What do I mean by this? Well, think of a movie, or a song. These are produced, usually by teams of people who work on them for some amount of time, until they're done. They release them, and then they move on to the next thing.
When new formats come along, some units of entertainment get upgraded to support the new format, but most don't.
I'm talking about things like the transition from 1080P to 4K, or music adding spatial audio.
The job of the media player is to play the media, no matter what. The Mac can play any old song from the oldest MP3 to the newest AAC. Apple has always been a little finicky about video formats but I believe any format Apple has actually supported can still be played in the newest players.
Apple as a company often takes a stance where they do what they believe is right and expect the world to adapt. Removing Flash in Safari, for example, was a significant hit to the web at the time, and thousands of sites just stopped working.

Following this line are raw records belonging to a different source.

| crystal | symmetry | case | functional | remark | result | experimental value |
|---|---|---|---|---|---|---|
| MoSi2-type Ni<sub>2</sub>Ta | - | under 5 GPa | PET-MAD-S 1.6 (machine-learned potential) | without LO-TO splitting | ω<sub>max</sub>(Γ) 276 cm^-1 | - |
| ordered NbAs<sub>0.5</sub>P<sub>0.5</sub> | Imm2, #44 | (001) biaxial strain, ε = -1% | PET-OMAD-S (machine-learned potential) | without LO-TO splitting | ω<sub>max</sub>(Γ) 368 cm^-1 | - |
| ordered AlSe<sub>0.25</sub>S<sub>0.75</sub> | P-3m1, #164 | P-3m1 ordered phase, 0% dissimilar pairs | PBE+D3(BJ) | - | formation energy -0.85 eV/atom | - |
| Ti<sub>2</sub>ZrHfS<sub>8</sub> | C222, #21 | - | DFT-r2SCAN | - | mean atomic volume 22.1 A^3/atom | - |
| Ta<sub>3</sub>CB<sub>2</sub> | Amm2, #38 | - | PET-OMAD-S (machine-learned potential) | - | mean atomic volume 11.8 A^3/atom | - |
| FeSi-type RuSi | P213 | - | DFT-PBE | - | cell parameter a 4.736 Å; mass density 8.077 g cm⁻³; average nearest-neighbour interatomic distance 2.392 Å | a = 4.706 Å, density 8.25 g/cm³ (FeSi type) |
| nickel | Fm-3m, #225 | - | LDA (VWN) | - | density of states within about 0.2 eV of the Fermi energy 1.690 states/eV per atom; avg. Fermi velocity v<sub>F</sub> 2.810 10⁵ m/s; spin polarization around the Fermi energy -78.96 %; maximum local spin moment 0.628 μ_B | ordered moment 0.6 μB (for Ni, reduced to saturation at 0 K) |
| MoTiN<sub>2</sub> | P3m1, #156 | under biaxial strain of +2.4% in the (0001) plane, other dimensions fixed | DFT-PBE | - | average nearest-neighbour interatomic distance 2.181 Å; distance from molybdenum to the closest atom in its first coordination shell 2.212 Å; longest Mo bond length in the first coordination shell 2.238 Å | - |
| Ni<sub>6</sub>MnGe<sub>6</sub> | P6/mmm, #191 | - | DFT-PBE | - | magnetic moment per atom 0.00 μ_B/atom | - |
| wurtzite carborundum | - | (11-20) biaxial strain, ε = -2% | MEAM (force field) | - | mean atomic volume 10.0 A^3/atom | unstrained SiC (P63mc): volume 10.34 Å³/atom (diffraction) |
| ordered Sn<sub>0.5</sub>Si<sub>0.5</sub>O<sub>2</sub> | P2, #3 | +1.5% strain applied along the [100] axis | DFT-PBEsol | - | average electron effective mass 0.46 m_0 | - |
| Sn<sub>3</sub>Ge<sub>2</sub>SiN<sub>8</sub> | C2/m, #12 | +2% strain applied along the [001] axis | PET-OMat-S (machine-learned potential) | - | mean atomic volume 11.7 A^3/atom | - |
| Ge<sub>2</sub>Sc<sub>2</sub>S<sub>2</sub>Te<sub>3</sub> | Cm, #8 | - | DFT-PBE | - | mean atomic volume 26.5 A^3/atom | - |
| ordered In<sub>0.4</sub>Ga<sub>0.6</sub>P | R3m, #160 | under 4 GPa | PET-OMAD-S (machine-learned potential) | without LO-TO splitting | ω<sub>max</sub>(Γ) 388 cm^-1 | - |
| Bi4SSeTe4 | C2/m, #12 | - | PBE+D3(BJ) | - | cell parameter a 19.90 Å; lattice constant b 4.272 Å; unit cell dimension c 7.396 Å; mass density 7.757 g cm⁻³; average nearest-neighbour interatomic distance 3.031 Å; β angle of the conventional unit cell 97.14 deg | - |
| zirconium(IV) oxide | C2/m, #12 | - | rigid-ion Morse (force field) | - | mean atomic volume 15.1 A^3/atom | ZrO2 (P21/c): volume 11.74 Å³/atom (diffraction) |
| AlB2-type titanium diboride | P6/mmm, #191 | - | revPBE | - | calculated energy gap 0.00 eV | band gap 0 eV (a metal, no gap) |
| Zr<sub>4</sub>C<sub>3</sub> | R-3m, #166 | - | PBE+D3(BJ) | - | mean atomic volume 14.6 A^3/atom | - |
| GaNiPdCu | F-43m, #216 | - | DFT-PBE | - | mass density 9.491 g cm⁻³; average nearest-neighbour interatomic distance 2.569 Å; cell parameter a 5.933 Å; ⟨d<sub>NN</sub>⟩ (Pd site, 8-fold coordination) 2.569 Å | - |
| SrHgBr3 | R3c | - | BLYP | doubtful: it includes the strain energy of another functional's geometry | formation energy -1.33 eV/atom | - |
| CrBaSb<sub>2</sub> | I4/mmm, #139 | - | DFT-PBE | - | density of states within about 0.2 eV of the Fermi energy 0.717 states/eV per atom; maximum local spin moment 3.849 μ_B | - |
| Hf2CN | P-3m1 | - | DFT-r2SCAN | - | mean atomic volume 12.0 A^3/atom | - |
| NiPd<sub>2</sub>Ge<sub>2</sub>Si | P-4m2, #115 | - | SevenNet-l3i5 (machine-learned potential) | - | mean atomic volume 15.2 A^3/atom | - |
| gallium chloride | - | ultrathin sheet | HSEsol | - | electron affinity χ 3.47 eV | - |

Games aren't apps. When a game is done, the team moves on. Sometimes old games get updates but most of the time there's just nobody in place to update a game and push a new build to the stores.
A rule that games that haven't been updated in 2 years are moved from the App Store is a pretty clear sign that Apple doesn't think of games as units of entertainment, they think of games as software.
Apple doesn't see it as their job to keep old games working, that's up to the developers. This attitude wouldn't be tolerated with old music or old movies, and it shouldn't be accepted for games.